#### PROMPT
Go through the listing below and gather every line with the word "measured".

#### DATA PROVIDED
Simulation summary

* Cu₂Ni₃ (space group R3̄m): LDA net magnetization 0.3 μB/atom
* SnGd₄PTe₂ (space group P2/m), P2/m-ordered, unlike-pair fraction 46%: r2SCAN net magnetization 3.6 μB/atom
* Fe3Al (space group Fm-3m), +1% biaxial strain in the (111) plane: HSE06 net magnetization 2.0 μB/atom [experiment: unstrained Fe3Al (Fm-3m): saturation moment per atom = 1.3 μB]
* Zn₃Cu₂CaO₆ (space group P31m): PBEsol net magnetization 0.2 μB/atom
* PbPu₃ (space group P4mm): PBEsol+SOC net magnetization 0.0 μB/atom
* GaIrCa₂O₆ (space group C2/m), (010) biaxial strain, ε = +0.75%: HSE06 net magnetization 0.2 μB/atom
* Ni₂Co₃Fe (space group Cmmm): r2SCAN net magnetization 1.6 μB/atom
* Ru₅CrSi₄ (space group P4/mmm): r²SCAN+SOC (remark: not the ground state) net magnetization 0.3 μB/atom
* ZnIr₂Fe (space group P4/mmm), (001) biaxial strain, ε = +1%: WC net magnetization 0.0 μB/atom
* FeNi₃ (space group I4/mmm), in the unit cell of Ni₃Sn: HSE06 net magnetization 1.4 μB/atom [experiment: unstrained FeNi3 (Cu3Au type, Pm-3m): saturation moment per atom = 1.2 μB (ordered, approximate)]
* NiGeO₃ (space group R32), R32-ordered, unlike-pair fraction 75%: N12 net magnetization 0.4 μB/atom
* Al₂Fe₅Cr (space group I4/mmm), uniaxial strain ∥ [001]: -2.4%: PBEsol net magnetization 0.5 μB/atom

DFT results

r2SCAN+D3(BJ) gives Cd1 I3 Li1 (space group #12) a unit cell dimension a of 14.49 Å, a lattice constant b of 4.300 Å, a c lattice constant of 11.85 Å, a volumetric mass density of 4.509 g/cm3, a mean nearest-neighbour (NN) spacing of 2.808 Å and a conventional-cell β of 93.96 deg.

r2SCAN gives Mo1 Pt4 (space group #87) a unit cell dimension a of 6.242 Å, a c lattice constant of 3.909 Å, a volumetric mass density of 19.10 g/cm3, a mean nearest-neighbour (NN) spacing of 2.746 Å, a shortest Mo–neighbor distance in the first coordination shell of 2.760 Å and a largest Mo–ligand distance in the first coordination shell of 2.792 Å.

HSE06 gives Al1 La1 Se1 Te1 (space group #6) (ε_[010] = -2.25%, uniaxial) a unit cell dimension a of 4.413 Å, a lattice constant b of 12.61 Å, a c lattice constant of 6.157 Å, a volumetric mass density of 5.765 g/cm3, a mean nearest-neighbour (NN) spacing of 2.720 Å and a shortest Se–neighbor distance in the first coordination shell of 2.473 Å.

r2SCAN gives Fe1 O6 Sc3 (space group #148) (remark: not the ground state) a unit cell dimension a of 8.810 Å, a c lattice constant of 10.27 Å, a volumetric mass density of 4.138 g/cm3 and a mean nearest-neighbour (NN) spacing of 2.026 Å.

r2SCAN predicts that In5 P3 Sb2 (space group #44) has a unit cell dimension a of 4.355 Å, a lattice constant b of 21.88 Å, a c lattice constant of 6.129 Å, a volumetric mass density of 5.178 g/cm3, a mean nearest-neighbour (NN) spacing of 2.608 Å and a shortest In–neighbor distance in the first coordination shell of 2.552 Å.

r2SCAN predicts that Al2 Ir1 (space group #225) (ε_[111] = -1%, uniaxial) has a unit cell dimension a of 5.845 Å, a volumetric mass density of 8.191 g/cm3, a mean nearest-neighbour (NN) spacing of 2.521 Å, a shortest Al–neighbor distance in the first coordination shell of 2.521 Å, a largest Al–ligand distance in the first coordination shell of 2.534 Å and a mean transverse normal strain of 0.344 %.

r2SCAN predicts that Ti1 V2 W1 (space group #71) (-2% isotropic strain within the (100) plane) has a unit cell dimension a of 3.158 Å, a lattice constant b of 4.338 Å, a c lattice constant of 8.460 Å, a volumetric mass density of 9.558 g/cm3, a mean nearest-neighbour (NN) spacing of 2.594 Å and a shortest Ti–neighbor distance in the first coordination shell of 2.683 Å.

r2SCAN predicts that Cs1 F1 I1 (space group #139) has a unit cell dimension a of 4.396 Å, a c lattice constant of 21.38 Å, a volumetric mass density of 4.482 g/cm3 and a mean nearest-neighbour (NN) spacing of 2.719 Å.

r2SCAN gives Be4Mg2SeTe5 (space group Cm) (at 2 GPa) a unit cell dimension a of 13.57 Å, a lattice constant b of 4.064 Å, a c lattice constant of 11.69 Å, a volumetric mass density of 4.585 g/cm3, a mean nearest-neighbour (NN) spacing of 2.412 Å and a shortest Te–neighbor distance in the first coordination shell of 2.384 Å.

r2SCAN gives Ru4NiCu3Al8 (space group Amm2) (-1% biaxial strain in the (010) plane) a unit cell dimension a of 2.972 Å, a lattice constant b of 5.896 Å, a c lattice constant of 23.44 Å, a volumetric mass density of 7.030 g/cm3, a mean nearest-neighbour (NN) spacing of 2.528 Å and a shortest Ru–neighbor distance in the first coordination shell of 2.505 Å.

r2SCAN predicts that Cd1 Cu2 Ge1 S2 Te2 (space group #40) (+2.4% isotropic strain within the (100) plane) has a unit cell dimension a of 7.885 Å, a lattice constant b of 8.515 Å, a c lattice constant of 11.79 Å, a volumetric mass density of 5.296 g/cm3, a mean nearest-neighbour (NN) spacing of 2.447 Å and a shortest Ge–neighbor distance in the first coordination shell of 2.343 Å.

PBEsol predicts that Mg1 Mn1 Sn1 (space group #129) (FM state) has a unit cell dimension a of 4.092 Å, a c lattice constant of 6.687 Å, a volumetric mass density of 5.871 g/cm3 and a mean nearest-neighbour (NN) spacing of 2.739 Å.

HSE06 gives As1 N2 P1 Sr4 Zn2 (space group #6) a unit cell dimension a of 6.883 Å, a lattice constant b of 3.989 Å, a c lattice constant of 8.544 Å, a volumetric mass density of 4.577 g/cm3, a mean nearest-neighbour (NN) spacing of 2.279 Å and a conventional-cell β of 107.9 deg.

r2SCAN gives Hf1 Ir1 O6 Sr2 (space group #12) (pressure: 10 GPa) a unit cell dimension a of 9.672 Å, a lattice constant b of 5.556 Å, a c lattice constant of 5.658 Å, a volumetric mass density of 8.630 g/cm3, a mean nearest-neighbour (NN) spacing of 2.086 Å and a mean distance d_avg of the 6 nearest atoms from the Ir site of 1.979 Å.

HSE06+D3 predicts that C₂₆H₁₀F₂N₄S₂ (space group #2) (pressure: 3 GPa) has a unit cell dimension a of 6.673 Å, a lattice constant b of 7.513 Å, a c lattice constant of 8.767 Å, a volumetric mass density of 1.843 g/cm3, a mean nearest-neighbour (NN) spacing of 1.215 Å and a shortest H–neighbor distance in the first coordination shell of 1.075 Å. Experimentally, C26H10F2N4S2 (P-1) has a = 7.161, b = 7.949, c = 9.108 Å (on the paper's own axes).

r2SCAN gives PdAuCu3 (space group C2/c) a unit cell dimension a of 4.480 Å, a lattice constant b of 13.73 Å, a c lattice constant of 4.483 Å, a volumetric mass density of 12.23 g/cm3, a mean nearest-neighbour (NN) spacing of 2.606 Å and a conventional-cell β of 103.4 deg.

HSE06+D3 predicts that S4 Se4 Ti1 Zr3 (space group #156) (ε_[11̄00] = -0.5%, uniaxial) has a unit cell dimension a of 7.289 Å, a c lattice constant of 6.117 Å, a volumetric mass density of 4.504 g/cm3, a mean nearest-neighbour (NN) spacing of 2.525 Å, a shortest S–neighbor distance in the first coordination shell of 2.448 Å and a largest S–ligand distance in the first coordination shell of 2.540 Å.

r2SCAN predicts that Ba1 Pb3 (space group #166) (-0.8% isotropic strain within the (0001) plane) has a unit cell dimension a of 7.363 Å, a c lattice constant of 25.93 Å, a volumetric mass density of 9.319 g/cm3, a mean nearest-neighbour (NN) spacing of 3.379 Å, a shortest Pb–neighbor distance in the first coordination shell of 3.183 Å and a largest Pb–ligand distance in the first coordination shell of 4.180 Å. Measurements on unstrained Ba1 Pb3 (Mg3In type, R-3m) find a density of 9.62 g/cm³ (single crystal, X-ray density, single-crystal X-ray diffraction). Measurements on unstrained Ba1 Pb3 (hR36, R-3m) find a = 7.298, c = 25.765 Å.

r2SCAN gives Hf2 O8 Pb2 Zr1 (space group #12) a unit cell dimension a of 12.38 Å, a lattice constant b of 6.406 Å, a c lattice constant of 5.530 Å, a volumetric mass density of 7.995 g/cm3, a mean nearest-neighbour (NN) spacing of 2.115 Å and a conventional-cell β of 110.2 deg.

HSE06+D3 gives C₈H₁₀N₂O₆ (space group #1) a unit cell dimension a of 4.847 Å, a lattice constant b of 5.322 Å, a c lattice constant of 9.523 Å, a volumetric mass density of 1.610 g/cm3, a mean nearest-neighbour (NN) spacing of 1.100 Å and a shortest C–neighbor distance in the first coordination shell of 1.080 Å. Experiment gives it a = 4.918, b = 5.49, c = 9.532 Å (293 K, X-ray diffraction, on the paper's own axes).

r2SCAN+D3(BJ) gives MgIn2S4 (space group P63mc) (+0.5% uniaxial strain along [1-100]) a unit cell dimension a of 3.983 Å, a c lattice constant of 23.85 Å, a volumetric mass density of 3.886 g/cm3, a mean nearest-neighbour (NN) spacing of 2.475 Å, a shortest Mg–neighbor distance in the first coordination shell of 2.367 Å and a largest Mg–ligand distance in the first coordination shell of 2.603 Å. In the lab, unstrained MgIn2S4 (spinel, Fd-3m) shows a density of 4.132 g/cm³ (X-ray density).

HSE06 gives wurtzite BeSe (space group P63mc) a unit cell dimension a of 3.627 Å, a c lattice constant of 5.980 Å, a volumetric mass density of 4.288 g/cm3 and a mean nearest-neighbour (NN) spacing of 2.226 Å. When BeSe (sphalerite, F-43m) is measured, the density is 4.315 g/cm³.

r2SCAN gives Ag1 Ge1 Pd2 Si2 Y3 (space group #38) (ε_[100] = +2%, uniaxial) a unit cell dimension a of 4.232 Å, a lattice constant b of 11.83 Å, a c lattice constant of 6.983 Å, a volumetric mass density of 6.803 g/cm3, a mean nearest-neighbour (NN) spacing of 2.709 Å and a shortest Ag–neighbor distance in the first coordination shell of 2.723 Å.

r2SCAN gives Pd4CuIn5 (space group P3m1) a unit cell dimension a of 3.228 Å, a c lattice constant of 20.72 Å, a volumetric mass density of 9.443 g/cm3, a mean nearest-neighbour (NN) spacing of 2.719 Å, a shortest In–neighbor distance in the first coordination shell of 2.698 Å and a largest In–ligand distance in the first coordination shell of 2.782 Å.

r2SCAN gives Cu1 F1 Se1 Sr1 (space group #129) (-1.5% isotropic strain within the (001) plane) a unit cell dimension a of 3.993 Å, a c lattice constant of 9.004 Å, a volumetric mass density of 5.763 g/cm3, a mean nearest-neighbour (NN) spacing of 2.488 Å, a shortest Cu–neighbor distance in the first coordination shell of 2.507 Å and a largest Cu–ligand distance in the first coordination shell of 2.507 Å. In experiments on unstrained Cu1 F1 Se1 Sr1 (P4/nmm), a = 4.063, c = 8.842 Å (diffraction).

r2SCAN+D3(BJ) predicts that Se2 V1 (space group #160) (pressure: 0.5 GPa) has a unit cell dimension a of 3.324 Å, a c lattice constant of 18.84 Å, a volumetric mass density of 5.771 g/cm3 and a mean nearest-neighbour (NN) spacing of 2.486 Å.

PBEsol predicts that Ga1 Mn1 Ni1 Pd1 (space group #119) (+1% isotropic strain within the (001) plane) has a unit cell dimension a of 3.853 Å, a c lattice constant of 6.992 Å, a volumetric mass density of 9.270 g/cm3, a mean nearest-neighbour (NN) spacing of 2.601 Å, a shortest Ga–neighbor distance in the first coordination shell of 2.601 Å and a largest Ga–ligand distance in the first coordination shell of 2.725 Å.

r2SCAN gives Ba1 Co2 O5 Y1 (space group #123) (ferromagnetic (001) planes stacked antiferromagnetically) a unit cell dimension a of 3.842 Å, a c lattice constant of 7.570 Å, a volumetric mass density of 6.302 g/cm3 and a mean nearest-neighbour (NN) spacing of 2.093 Å. As measured, Ba1 Co2 O5 Y1 (P4/mmm) has a = 3.891, c = 7.499 Å (diffraction).

HSE06 gives As4 Cd1 Ge2 Zn1 (space group #82) a unit cell dimension a of 5.834 Å, a c lattice constant of 11.29 Å, a volumetric mass density of 5.382 g/cm3, a mean nearest-neighbour (NN) spacing of 2.469 Å, a shortest Cd–neighbor distance in the first coordination shell of 2.622 Å and a largest Cd–ligand distance in the first coordination shell of 2.622 Å.

HSE06+D3 gives Al1 Ga3 Se3 Te1 (space group #156) (+1.5% isotropic strain within the (0001) plane) a unit cell dimension a of 3.895 Å, a c lattice constant of 33.09 Å, a volumetric mass density of 4.589 g/cm3, a mean nearest-neighbour (NN) spacing of 2.500 Å, a shortest Al–neighbor distance in the first coordination shell of 2.486 Å and a largest Al–ligand distance in the first coordination shell of 2.617 Å.

r2SCAN predicts that Ag7Pb (space group Fm-3m) has a unit cell dimension a of 8.410 Å, a volumetric mass density of 10.74 g/cm3 and a mean nearest-neighbour (NN) spacing of 2.973 Å.

r2SCAN predicts that Ga1 In2 Mg1 (space group #119) has a unit cell dimension a of 4.419 Å, a c lattice constant of 9.125 Å, a volumetric mass density of 6.031 g/cm3 and a mean nearest-neighbour (NN) spacing of 3.125 Å.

#### WRITTEN SOLUTION
HSE06 gives wurtzite BeSe (space group P63mc) a unit cell dimension a of 3.627 Å, a c lattice constant of 5.980 Å, a volumetric mass density of 4.288 g/cm3 and a mean nearest-neighbour (NN) spacing of 2.226 Å. When BeSe (sphalerite, F-43m) is measured, the density is 4.315 g/cm³.
r2SCAN gives Ba1 Co2 O5 Y1 (space group #123) (ferromagnetic (001) planes stacked antiferromagnetically) a unit cell dimension a of 3.842 Å, a c lattice constant of 7.570 Å, a volumetric mass density of 6.302 g/cm3 and a mean nearest-neighbour (NN) spacing of 2.093 Å. As measured, Ba1 Co2 O5 Y1 (P4/mmm) has a = 3.891, c = 7.499 Å (diffraction).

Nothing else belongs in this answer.